Sunset and golden hour filming locations
Discovering good golden hour filming sunset movie locations is a time-consuming job. Finding locations to shoot with your drone can sometimes be a task in itself, the key point to any sunset golden hour shoot is timing typically known as the photographer’s golden hour. Even if you find a spot the weather can trip you up after that long wait and careful planning, all can be lost in a few seconds. Time is money and your time costs you money so a constructive plan must be in place before you head out to capture that 3 to the 5-second money shot. Flying your drone around aimlessly with no subject or goal in mind is a pointless exercise. We should prefer to set out our goals on paper before We intend to even get our camera drone equipment out a few days before the shoot.
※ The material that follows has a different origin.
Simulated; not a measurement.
{"material": "amorphous SiO₂/largely crystalline HfO₂ with an oxide layer of 75% Ac and 25% Lu", "family": "dipole layers between amorphous silica and largely crystalline hafnia", "design": {"dopant": "Ac", "codopant": "Lu", "share": 25}, "added_cations_1e14_per_cm2": {"Ac": 5.44, "Lu": 1.81}, "method": "Learned potentials made this structure. NEP89 quenched the two films, and PET-MAD relaxed them, and then, with every mass set to 25 u, melted the middle of the stack at 5000 K, held it at 3200 K for 4.5 ps, cooled it to 1400 K in 9 ps and then to 100 K, and relaxed it. r²SCAN at 500 eV (PAW, Γ point, dipole correction) then relaxed it for up to 12 steps, towards 0.12 eV/Å. Atoms tagged 0 stayed where the potentials put them, and those tagged 2 moved as one body. The undoped stacks' and crystalline oxides' values were calculated beforehand in the DFT code, with the same PAW files. A threshold shift is the vacuum step of a blank, which is the same stack with a layer of HfO₂, less this stack's.", "check_against_measurements": "This method missed its check: for six elements, differences between mean shifts were 0.32 V off, where 0.25 was allowed and predicting no change gives 0.44. That supports a large change's direction, and not its size. The other quantities are unchecked. No measured shift was compared for Ac. No measured shift was compared for Lu.", "limits": "There is no silicon channel, gate metal or fixed charge, and the layer was put at the interface by hand. The potentials have no explicit long-range electrostatics. PET-MAD's energies favour large dipoles more than r²SCAN's do, so it probably exaggerates differences between layers. The slab's free faces can set its gap. The melt's height is fixed by an assumed volume for each oxide, which the added thickness mostly repeats.", "note": "This is one small glass. Its step scatters from glass to glass by 0.6 to 1.2 V, depending on the layer, so only the mean of many is a prediction. A state's shares are as the DFT code divides it among the atoms, and another division would give other shares.", "zero_of_the_shifts": "The blank only adds HfO₂ to HfO₂, which should shift nothing, yet its vacuum step lies 0.26 ± 0.05 V from that of the stack with no layer, for an unknown cause. So the zero of these shifts is unsure by about that much, and those from the blank were mostly more negative than the measured ones.", "threshold_shift_of_all_cells_V": {"mean": -0.499, "standard_error": 0.071, "cells": 128, "mean_from_the_stack_with_no_layer": -0.234}, "r2SCAN": {"vacuum_step_hafnia_less_silica_eV": -1.029, "slab_gap_eV": 4.318, "highest_filled_state_shares": {"O": 0.93, "Si": 0.01, "Hf": 0.01, "Lu": 0.02, "Ac": 0.02}, "lowest_empty_state_shares": {"O": 0.47, "Si": 0.01, "Hf": 0.5, "Lu": 0.0, "Ac": 0.02}, "threshold_shift_V": 0.002, "largest_force_left_eV_per_angstrom": 0.102, "dopants": {"Ac": {"effective_coordination_number": 6.01, "oxygen_bond_angstrom": 2.559, "share_of_its_oxygens_on_Si": 0.39, "share_of_its_oxygens_on_Hf": 0.61}, "Lu": {"effective_coordination_number": 4.99, "oxygen_bond_angstrom": 2.183, "share_of_its_oxygens_on_Si": 0.44, "share_of_its_oxygens_on_Hf": 0.56}}, "Si_O_Si_bridges": 42, "oxygens_on_one_Si": 12, "O_O_bonds": 0}, "structure_from_the_learned_potentials": {"cell_angstrom": [10.5, 10.5, 29.0], "elements": "O Si O Si O O O O O O Si O Si O O O O Si O Si O O O Si O O Si O O O O Si Si Si O O Si O Si O O O O O O O Si Si Si O Si O Si Si O Si O O O O Si O Si Si O O O O O O Si O O Hf O O O O O O O Hf O O Hf O O Hf Hf Hf Hf O O O O O Hf O O O O O Hf O Hf Hf Hf O Hf O Hf Hf O O O Hf O Hf Hf O O O O Hf O O O O O O Hf O O Hf O O Hf O O Hf Hf O O O O O O Lu O O Ac Lu O O Ac Ac O Ac Ac O O Ac O O", "tags": "10001100010110110101101110011001111100011100111000100111100001000000010011211212221112221112221121211221212112211211211221221222211222112112221111111111111111111111", "positions_angstrom": [[1.544, 3.551, 9.928], [8.499, 0.38, 6.497], [6.005, 5.307, 8.089], [9.253, 5.872, 7.032], [6.8, 6.435, 15.489], [6.83, 3.513, 10.101], [2.183, 1.842, 8.278], [8.112, 10.235, 7.94], [0.698, 2.908, 6.358], [6.388, 8.954, 9.368], [9.8, 2.844, 7.205], [0.137, 7.448, 10.559], [1.018, 2.131, 9.37], [5.594, 0.103, 7.471], [3.15, 3.903, 12.03], [8.572, 1.713, 11.22], [1.512, 9.627, 7.947], [6.559, 8.269, 10.803], [10.091, 1.973, 8.541], [9.258, 6.724, 9.911], [4.274, 4.084, 9.66], [7.318, 10.379, 5.485], [6.527, 0.978, 9.791], [5.304, 6.524, 14.758], [6.171, 1.958, 12.219], [7.854, 5.862, 6.2], [1.434, 7.113, 6.183], [0.588, 9.209, 14.323], [2.83, 8.409, 9.881], [1.994, 0.681, 5.917], [9.397, 4.352, 7.571], [0.895, 0.289, 14.197], [10.051, 1.797, 11.828], [2.905, 4.271, 10.496], [0.794, 5.695, 12.331], [5.128, 7.504, 11.069], [5.011, 2.874, 6.282], [5.503, 6.865, 5.982], [4.252, 7.87, 5.99], [7.972, 7.364, 10.695], [2.535, 7.534, 12.153], [0.666, 1.32, 10.747], [9.069, 6.907, 8.296], [4.816, 9.271, 5.274], [6.951, 9.207, 12.057], [4.08, 6.017, 15.748], [9.859, 4.898, 12.048], [2.5, 8.381, 8.338], [2.096, 2.129, 6.673], [8.59, 2.023, 6.475], [3.708, 8.334, 11.256], [5.71, 4.23, 5.701], [5.738, 3.947, 8.966], [1.485, 6.702, 11.215], [9.431, 5.199, 10.493], [7.017, 2.052, 10.861], [5.093, 8.007, 14.243], [1.685, 7.072, 7.802], [0.053, 6.23, 6.064], [9.991, 10.393, 6.191], [1.025, 9.971, 6.416], [8.856, 5.589, 13.077], [6.66, 10.376, 8.653], [6.28, 5.552, 6.488], [3.852, 8.416, 7.457], [5.303, 1.534, 5.4], [3.381, 3.003, 6.248], [5.571, 2.79, 7.827], [1.128, 8.597, 5.588], [10.227, 3.339, 12.35], [5.718, 0.02, 5.848], [2.946, 6.941, 5.497], [2.958, 0.866, 17.772], [9.497, 9.834, 19.222], [6.209, 9.629, 21.906], [6.066, 8.344, 17.882], [7.513, 9.592, 15.033], [6.206, 4.382, 21.907], [7.987, 2.952, 19.79], [7.959, 4.056, 23.718], [7.958, 9.307, 23.719], [4.456, 5.496, 22.201], [9.942, 4.414, 19.075], [1.024, 5.903, 20.222], [10.015, 2.417, 19.773], [9.707, 9.63, 21.903], [0.965, 1.614, 23.666], [7.957, 0.245, 22.193], [2.861, 1.464, 15.801], [2.802, 1.638, 19.587], [7.971, 4.415, 18.34], [9.71, 1.655, 21.712], [4.459, 1.614, 23.665], [2.705, 4.383, 21.908], [7.891, 5.687, 20.102], [7.939, 0.324, 20.119], [4.459, 0.244, 22.194], [6.282, 0.549, 17.833], [0.956, 4.054, 23.726], [7.59, 3.315, 14.751], [6.582, 3.08, 17.707], [6.208, 6.906, 21.716], [2.707, 8.16, 23.298], [6.419, 5.721, 18.125], [2.707, 2.907, 23.293], [0.741, 4.337, 17.346], [9.708, 2.909, 23.294], [5.181, 5.386, 13.59], [7.661, 8.192, 16.437], [0.953, 9.307, 23.72], [0.958, 5.494, 22.2], [9.731, 6.604, 19.574], [2.016, 5.878, 17.898], [2.71, 1.66, 21.706], [9.156, 9.317, 17.28], [2.558, 7.051, 19.528], [4.453, 4.054, 23.722], [6.434, 7.114, 19.534], [4.562, 9.89, 17.849], [9.711, 4.379, 21.907], [7.95, 1.617, 23.663], [0.798, 0.543, 20.076], [0.964, 6.866, 23.67], [0.956, 0.246, 22.193], [0.444, 8.208, 19.072], [2.712, 6.91, 21.714], [2.706, 9.634, 21.911], [9.707, 6.906, 21.716], [7.959, 6.866, 23.671], [2.269, 3.393, 16.388], [6.309, 1.733, 19.445], [6.206, 1.656, 21.707], [4.459, 9.303, 23.719], [6.208, 8.158, 23.298], [9.171, 7.447, 15.229], [4.449, 2.813, 19.454], [9.708, 8.162, 23.295], [4.409, 6.227, 19.817], [4.504, 0.256, 19.91], [6.206, 2.908, 23.291], [7.96, 5.496, 22.198], [4.458, 6.863, 23.675], [2.428, 0.72, 13.897], [9.279, 3.717, 16.776], [3.151, 8.483, 18.293], [1.417, 2.974, 18.988], [0.553, 5.43, 15.583], [8.756, 5.221, 15.205], [3.983, 9.771, 11.799], [4.3, 2.645, 14.896], [8.98, 8.502, 13.177], [5.856, 3.426, 13.683], [0.701, 1.062, 15.618], [9.565, 1.236, 18.278], [2.62, 4.751, 14.133], [5.204, 10.249, 13.649], [9.084, 6.35, 17.602], [8.237, 1.451, 16.263], [4.435, 4.514, 17.678], [4.2, 10.355, 15.92], [8.261, 8.164, 19.638], [0.749, 7.88, 16.489], [10.214, 0.763, 13.092], [2.405, 5.819, 10.252]]}, "structure_after_r2SCAN": {"cell_angstrom": [10.5, 10.5, 29.0], "elements": "O Si O Si O O O O O O Si O Si O O O O Si O Si O O O Si O O Si O O O O Si Si Si O O Si O Si O O O O O O O Si Si Si O Si O Si Si O Si O O O O Si O Si Si O O O O O O Si O O Hf O O O O O O O Hf O O Hf O O Hf Hf Hf Hf O O O O O Hf O O O O O Hf O Hf Hf Hf O Hf O Hf Hf O O O Hf O Hf Hf O O O O Hf O O O O O O Hf O O Hf O O Hf O O Hf Hf O O O O O O Lu O O Ac Lu O O Ac Ac O Ac Ac O O Ac O O", "tags": "10001100010110110101101110011001111100011100111000100111100001000000010011211212221112221112221121211221212112211211211221221222211222112112221111111111111111111111", "positions_angstrom": [[1.616, 3.502, 10.014], [8.499, 0.38, 6.497], [6.005, 5.307, 8.089], [9.253, 5.872, 7.032], [6.609, 6.801, 15.533], [6.869, 3.533, 10.054], [2.183, 1.842, 8.278], [8.112, 10.235, 7.94], [0.698, 2.908, 6.358], [6.345, 8.961, 9.342], [9.8, 2.844, 7.205], [0.131, 7.499, 10.509], [1.026, 2.134, 9.394], [5.594, 0.103, 7.471], [3.285, 4.07, 12.094], [8.528, 1.719, 11.254], [1.512, 9.627, 7.947], [6.509, 8.332, 10.809], [10.091, 1.973, 8.541], [9.228, 6.788, 9.915], [4.29, 4.093, 9.67], [7.318, 10.379, 5.485], [6.538, 0.989, 9.786], [5.124, 6.873, 14.798], [6.101, 2.132, 12.187], [7.854, 5.862, 6.2], [1.434, 7.113, 6.183], [0.68, 9.307, 14.16], [2.787, 8.37, 9.885], [1.994, 0.681, 5.917], [9.397, 4.352, 7.571], [0.93, 0.403, 14.171], [10.006, 1.888, 11.849], [2.947, 4.309, 10.551], [0.757, 5.741, 12.26], [5.101, 7.532, 11.065], [5.011, 2.874, 6.282], [5.503, 6.865, 5.982], [4.252, 7.87, 5.99], [7.96, 7.474, 10.686], [2.526, 7.519, 12.144], [0.602, 1.346, 10.77], [9.069, 6.907, 8.296], [4.816, 9.271, 5.274], [6.854, 9.325, 12.02], [3.895, 6.372, 15.776], [9.79, 5.006, 12.045], [2.5, 8.381, 8.338], [2.096, 2.129, 6.673], [8.59, 2.023, 6.475], [3.683, 8.359, 11.267], [5.71, 4.23, 5.701], [5.738, 3.947, 8.966], [1.478, 6.738, 11.154], [9.363, 5.264, 10.484], [6.991, 2.089, 10.859], [4.893, 8.359, 14.307], [1.685, 7.072, 7.802], [0.053, 6.23, 6.064], [9.991, 10.393, 6.191], [1.025, 9.971, 6.416], [8.824, 5.768, 13.052], [6.66, 10.376, 8.653], [6.28, 5.552, 6.488], [3.852, 8.416, 7.457], [5.303, 1.534, 5.4], [3.381, 3.003, 6.248], [5.571, 2.79, 7.827], [1.128, 8.597, 5.588], [10.128, 3.44, 12.333], [5.718, 0.02, 5.848], [2.946, 6.941, 5.497], [2.925, 1.459, 17.802], [9.238, 10.31, 19.191], [6.016, 10.199, 21.958], [5.872, 8.823, 17.9], [7.245, 10.094, 15.035], [6.014, 4.952, 21.959], [7.798, 3.483, 19.85], [7.766, 4.626, 23.77], [7.766, 9.877, 23.771], [4.264, 6.066, 22.253], [9.763, 4.898, 19.079], [0.81, 6.443, 20.278], [9.821, 2.894, 19.774], [9.515, 10.2, 21.954], [0.772, 2.184, 23.718], [7.764, 0.815, 22.244], [2.726, 1.821, 15.798], [2.605, 2.135, 19.636], [7.778, 4.913, 18.371], [9.518, 2.225, 21.763], [4.266, 2.184, 23.717], [2.512, 4.953, 21.96], [7.702, 6.212, 20.149], [7.77, 0.876, 20.177], [4.266, 0.814, 22.245], [6.092, 1.041, 17.936], [0.763, 4.624, 23.778], [7.281, 3.764, 14.693], [6.375, 3.561, 17.775], [6.015, 7.476, 21.768], [2.514, 8.73, 23.349], [6.201, 6.188, 18.191], [2.514, 3.477, 23.345], [0.529, 4.796, 17.331], [9.515, 3.479, 23.346], [5.012, 5.763, 13.61], [7.413, 8.659, 16.363], [0.761, 9.877, 23.772], [0.765, 6.064, 22.252], [9.522, 7.126, 19.602], [1.801, 6.356, 17.935], [2.518, 2.23, 21.757], [8.846, 9.785, 17.283], [2.359, 7.545, 19.555], [4.261, 4.624, 23.773], [6.22, 7.607, 19.553], [4.4, 10.378, 17.91], [9.518, 4.949, 21.959], [7.758, 2.187, 23.715], [0.637, 1.109, 20.13], [0.771, 7.436, 23.721], [0.764, 0.816, 22.244], [0.204, 8.75, 19.093], [2.52, 7.48, 21.765], [2.514, 10.204, 21.963], [9.515, 7.476, 21.768], [7.767, 7.436, 23.723], [1.952, 3.742, 16.305], [6.113, 2.262, 19.526], [6.013, 2.226, 21.759], [4.266, 9.873, 23.771], [6.016, 8.728, 23.35], [8.92, 7.892, 15.166], [4.264, 3.329, 19.583], [9.515, 8.732, 23.347], [4.203, 6.744, 19.882], [4.312, 0.773, 20.002], [6.013, 3.478, 23.343], [7.767, 6.066, 22.25], [4.265, 7.433, 23.727], [2.379, 1.025, 13.822], [9.028, 4.199, 16.775], [2.944, 9.028, 18.398], [1.254, 3.472, 18.985], [0.339, 5.89, 15.602], [8.501, 5.613, 15.167], [3.904, 9.832, 11.713], [4.119, 3.02, 14.867], [8.961, 8.82, 13.059], [5.578, 3.764, 13.513], [0.752, 0.973, 15.691], [9.354, 1.733, 18.272], [2.467, 5.128, 14.168], [5.012, 10.56, 13.605], [8.884, 6.854, 17.652], [7.855, 1.924, 16.289], [4.203, 4.94, 17.744], [4.061, 10.744, 15.967], [8.036, 8.685, 19.685], [0.503, 8.319, 16.5], [10.171, 0.919, 13.158], [2.377, 5.816, 10.205]]}, "run_times": ["melt and quench of 2 cells with the learned potential PET-MAD, 64 runs (164 atoms): 3,224 to 7,169 s each on 4 vCPUs (AMD EPYC, Intel Xeon).", "r²SCAN relaxation, 128 runs (164 atoms): 343 to 2,541 s each on 16 vCPUs (AMD EPYC, Intel Xeon).", "HSE06 single point, 4 runs (164 atoms): 760 to 2,092 s each on 16 vCPUs (AMD EPYC, Intel Xeon)."]}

So before we begin, let’s think about what it is we have imagined or seen in our minds how does it make us feel !. The sun adds elements to our emotions in movie making and if used correctly it can move your audience and create an expandable experience on what would be only a standard flat photo canvas if We were to take the image and remove the sunset element. With this in mind, imagine you have been tasked with finding a filming location with an urban theme of an old gold mine, your client wants a 3-second dusk shot of an urban structure with the sun bursting thru the structure. The director of the film wants you to create a 3-second clip for an ending. Bearing in mind the hero of the film has just stolen all the riches from the mine and killed all his adversaries single-handed with nothing less than a torque wrench he found in a vehicle he used to gain access to the hill, sounds like a Jason Statham movie I hear you say! Hmmm so where do we start ?.
The below clip is nothing special but illustrates clearly what the objective is, the short film will show 3 sequences of the golden hour, all three sequences are around 3-5 seconds it should be easy to spot them !. What clip is the ending, comments below?
I would always go on a reconnaissance exercise or recce for short to find me my subject and place. When a subject and place is found I would look for where the sun sets and rises, I would make any inquiries necessary to get permission and check that the site is secure and safe to operate in with a drone. If you have this ticked off on your briefing sheet then you are good to go the rest is up to you. If its a morning, that means getting out of your pit or bed at a time that gives you at least 1 hour to be on-site to set up your equipment I typically allow 2 hours before the golden hour happens so you are set up and ready to capture that film sequence and best of all get paid for what you are good at, after all, it’s a job. If its a dusk shot then forget getting home and going out with your pot smoking mates or playing football or whatever it is that satisfies your inner child needs as the goal here must be realized, that means staying out till that perfect moment happens to capture a 3-second shot and get the task completed no matter what.
Aerial filming and photography is a rewarding Business providing you are willing to give up your time and apply yourself, in essence, it should be a passion as well as a vocation as without the vision and passion it can be difficult to capture media from a creative point. So can you create a good film without vision, well yes providing you have a good director and creative director but this all costs money if you want to produce stock or promotional filming media?. so I refer back to the beginning, it’s all about preparation and planning, do that and you will at least capture what you intended to produce and if that’s only 2 seconds then that 2 seconds is worth more then 2 hours of generic Aerial filming footage of mountains, etc without no real objective or goals.